Their time is waning. Chad Greenway is a free agent. Brian Robison will also be 33 by the start of the 2016 season. Yet both of them remained productive and valued, and hungrier than ever for their next shot at the playoffs with a budding team.
What they and their 2015 teammates will be watching Sunday evening is a Carolina team they might look to emulate. During last season, head coach Mike Zimmer talked about how the Vikings wanted to be perennial division champions and playoff contenders like the Green Bay Packers had been. Minnesota Mike and his crew took that first step with their first NFC North title since 2009, taking it away from the Packers for the first time in five years.
But Zimmer is, refreshingly so, rarely satisfied. He admitted the intensity increases with each passing season that he doesn’t return to the Super Bowl after making it as a member of the Dallas Cowboys coaching staff in 1990s. Two decades later, he fully realizes how difficult it is regain the glory.
The Vikings accomplished many goals and exorcized numerous demons, learning how to win consistently on the road, taking the NFC North and making the playoffs. They became much more of the mold that Zimmer desires – a tough defense, a capable running team and one that was usually mentally sharp and physically forged.
In some ways, their roster looks like that of Carolina. Both feature bullish defenses with budding young stars, although the Panthers have learned to become much more opportunistic than the Vikings were in 2015. Two main differences stand out contrasting the two defenses. The Panthers were much better against the run, fourth compared to the Vikings at 17th, and Carolina knew how to either tilt the tide of a game or seal a victory with the art of the turnover.
The Panthers led the NFL with 39 takeaways and 24 interceptions in the regular season, along with a league-leading plus-20 turnover differential (their thievery continued in the playoffs with nine takeaways, including six interceptions, for a plus-8 turnover differential).
The Vikings ended up with only 22 takeaways (13 interceptions and nine fumble recoveries) and 17 turnovers for a plus-5 turnover differential. That is one statistic that the defense could stand to improve.
While the value of the running game is often diminished, especially in the regular season, the importance of a franchise quarterback never is. Newton has turned into just that, becoming the first player in NFL history with at least 30 passing touchdowns and at least 10 rushing touchdowns in a single season on his way to an MVP season.

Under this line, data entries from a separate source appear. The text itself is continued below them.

Computed values

Compound; Space group; Case; Theory; Result; experiment
zinc-blende Sn0.5Ge0.5; -; -; DFT-PBEsol; total DOS at the Fermi energy 0.041 states/eV per atom; -
CdTe (cadmium(II) telluride); P63/mmc; -; DFT-PBE; "total DOS at the Fermi energy 0.254 states/eV per atom; Fermi velocity averaged over the Fermi surface 3.947 10⁵ m/s"; -
ordered Ta0.5Nb0.5N; P3m1; -; DFT-PBE; "total DOS at the Fermi energy 0.253 states/eV per atom; Fermi velocity averaged over the Fermi surface 3.198 10⁵ m/s"; -
Pt2CoNiSi4; Pm; -; DFT-PBEsol; total DOS at the Fermi energy 0.291 states/eV per atom; -
ordered ZrSe1.5Te0.5; -; free-standing 2D crystal, keeping the W2Se3Te lattice; DFT-PBEsol; total DOS at the Fermi energy 0.594 states/eV per atom; -
WPb2; P6222; -; DFT (LDA); total DOS at the Fermi energy 0.700 states/eV per atom; -
Hf3CoNi2P3; Amm2; -; DFT-PBEsol; total DOS at the Fermi energy 0.573 states/eV per atom; -
fluorite-type cobalt disilicide; -; -; revPBE; "total DOS at the Fermi energy 0.358 states/eV per atom; Fermi velocity averaged over the Fermi surface 7.300 10⁵ m/s; GH 63.88 GPa; Young's modulus (Voigt–Reuss–Hill average) 170.1 GPa; elastic tensor component C11 227.2 GPa; elastic tensor component C12 138.4 GPa"; Young's modulus 160 GPa, C11 225 GPa (single crystal, 298 K, ultrasonic), C12 138 GPa (single crystal, 298 K, ultrasonic)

Teddy Bridgewater will never be a huge threat running. While he is already fairly adept in the pocket, he isn’t a big scrambler looking to keep defenses off-balance with the threat of 10-yard runs. Newton always had the running ability and the Panthers used it to help build their offense with the inclusion of the read option.
But Newton had to develop his pocket passing game over time. In his first four seasons, he never threw for more than 25 touchdowns in a season. In his fifth season, 2015, it ratcheted up dramatically to 35. In his first four seasons, he also never had a passer rating above 90. In 2015, he was just shy of 100 at 99.4.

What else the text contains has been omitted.